Each of $(1 + \frac{1}{n})^n$ is in $Q$, but is the given extension algebraic? Is the extension just equal to $Q$?

Answer 1

As @Wojowu notes, my specified extension is easily seen to be equal to $Q$ and thus an algebraic extension of $Q$. What follows is a generalization of concepts discussed in the comments above.

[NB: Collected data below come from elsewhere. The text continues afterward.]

Relaxed point defects in MoWTe4 (P-6m2)

Each is one defect in a periodic cell, named by the atoms that it adds and removes. Nearby atoms may have rearranged, and its site needn't be the most stable one. Unless it was free, the lattice is the bulk crystal's, which may come from another functional.

One interstitial W atom (Mo9Te36W10, charge +3, atomic moments summing to 2.8 μB), relaxed in r2SCAN+rVV10:
55
Lattice="10.6213 0 0 5.3106 9.1983 0 0 0 14.1953" pbc="T T T"
Te 1.754 1.014 1.7
Te 8.867 1.012 1.702
Te 5.311 7.169 1.705
Te 5.313 1.02 1.778
Te 3.539 4.089 1.781
Te 7.09 4.092 1.795
Te 10.625 4.095 1.763
Te 8.858 7.154 1.763
Te 12.393 7.154 1.761
W 5.308 9.194 3.537
Te 3.544 2.045 5.337
Te 7.076 2.045 5.329
Te 5.31 5.103 5.33
Te 8.844 5.104 5.304
Te 12.393 5.109 5.312
Te 10.622 8.176 5.317
Te 10.626 2.026 5.39
Te 7.068 8.188 5.394
Te 14.185 8.188 5.411
W 5.318 1.017 7.127
W 3.537 4.097 7.126
W 7.09 4.091 7.123
W 10.622 4.117 7.114
W 8.876 7.138 7.115
W 12.371 7.141 7.117
W 1.802 1.042 7.169
W 8.829 1.056 7.168
W 5.329 7.118 7.169
Te 3.562 2.055 8.943
Te 7.06 2.055 8.945
Te 10.624 2.069 8.939
Te 5.312 5.082 8.944
Te 8.858 5.109 8.921
Te 12.379 5.112 8.924
Te 7.106 8.163 8.938
Te 10.62 8.163 8.922
Te 14.147 8.165 8.926
Te 12.376 7.144 12.345
Te 1.791 1.035 12.356
Te 5.314 1.035 12.376
Te 8.831 1.036 12.352
Te 3.556 4.084 12.375
Te 7.075 4.086 12.374
Te 10.623 4.113 12.351
Te 5.313 7.129 12.351
Te 8.872 7.144 12.35
Mo 10.616 2.072 14.125
Mo 7.104 8.155 14.125
Mo 14.135 8.157 14.122
Mo 3.556 2.051 14.182
Mo 7.062 2.059 14.183
Mo 5.315 5.083 14.183
Mo 8.842 5.104 14.168
Mo 12.396 5.106 14.164
Mo 10.621 8.178 14.164

One interstitial W atom (Mo9Te36W10, charge +1, atomic moments summing to 0.9 μB), relaxed in r2SCAN+rVV10:
55
Lattice="10.6213 0 0 5.3106 9.1983 0 0 0 14.1953" pbc="T T T"
Te 1.773 1.024 1.777
Te 5.317 1.021 1.768
Te 8.859 1.025 1.779
Te 3.541 4.096 1.769
Te 7.092 4.096 1.768
Te 10.627 4.095 1.782
Te 5.316 7.161 1.779
Te 8.859 7.16 1.781
Te 12.397 7.16 1.784
Te 3.627 2.092 5.092
Te 6.978 2.092 5.123
Te 5.305 4.979 5.13
Te 10.611 2.104 5.295
Te 8.809 5.081 5.255
Te 12.406 5.087 5.29
Te 7.127 8.131 5.295
Te 14.125 8.147 5.305
Te 10.613 8.197 5.31
W 0.024 0.016 7.078
W 5.295 1.15 7.08
W 2.169 1.249 7.078
W 8.485 1.241 7.082
W 3.622 4.013 7.078
W 7.008 4.034 7.079
W 10.589 4.154 7.077
W 5.318 6.728 7.076
W 8.881 7.083 7.079
W 12.359 7.12 7.078
Te 10.613 8.196 8.85
Te 10.613 2.105 8.86
Te 8.811 5.079 8.902
Te 12.406 5.088 8.865
Te 7.126 8.132 8.861
Te 14.125 8.145 8.851
Te 6.976 2.093 9.04
Te 5.304 4.982 9.026
Te 3.626 2.094 9.064
Te 1.772 1.026 12.389
Te 5.316 1.022 12.396
Te 8.859 1.026 12.388
Te 3.541 4.097 12.398
Te 7.091 4.097 12.398
Te 10.628 4.095 12.384
Te 5.316 7.161 12.386
Te 8.859 7.159 12.381
Te 12.397 7.159 12.38
Mo 3.539 2.043 14.181
Mo 7.086 2.043 14.18
Mo 10.622 2.049 14.182
Mo 5.312 5.116 14.181
Mo 8.861 5.116 14.18
Mo 12.387 5.118 14.18
Mo 7.085 8.174 14.179
Mo 10.625 8.169 14.18
Mo 14.162 8.175 14.18

One interstitial Mo atom (Mo10Te36W9, charge +4), relaxed in r2SCAN+rVV10:
55
Lattice="10.6213 0 0 5.3106 9.1983 0 0 0 14.1953" pbc="T T T"
Te 1.734 1.017 1.707
Te 8.885 1.051 1.705
Te 5.344 7.161 1.709
Te 5.305 1.016 1.775
Te 3.53 4.085 1.775
Te 7.089 4.092 1.797
Te 10.628 4.104 1.763
Te 8.866 7.156 1.767
Te 12.39 7.157 1.761
Mo 15.912 9.179 3.492
Te 3.542 2.04 5.339
Te 7.071 2.045 5.328
Te 5.311 5.094 5.338
Te 8.845 5.105 5.299
Te 12.404 5.109 5.318
Te 10.627 8.186 5.319
Te 10.603 1.997 5.378
Te 7.026 8.178 5.386
Te 14.222 8.197 5.411
W 5.317 1.019 7.145
W 3.535 4.085 7.142
W 7.102 4.089 7.134
W 10.625 4.107 7.11
W 8.875 7.147 7.108
W 12.377 7.151 7.119
W 1.807 1.046 7.169
W 8.8 1.07 7.184
W 5.325 7.092 7.193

Suppose $A$ is a set of elements algebraic over a field $F$. I show that $F(A)$, the smallest field which contains $F$ and $A$ is an algebraic extension of $F$, by showing that $F(A) = \bigcup_{a \in A} F(a)$, and then showing that $\bigcup_{a \in A} F(a)$ is algebraic.

Let $K = \bigcup_{a \in A} F(a)$. If $x \in K$, then $x \in F(a)$ for some $a \in A$, so $x \in F(A)$ and $K \subseteq F(A)$.

Since $F \subseteq K$ and $a \in K$ for each $a \in A$, we have $F(A) \subseteq K$ by minimality. So $K = F(A)$, and K is algebraic because the union of algebraic extensions is an algebraic extension.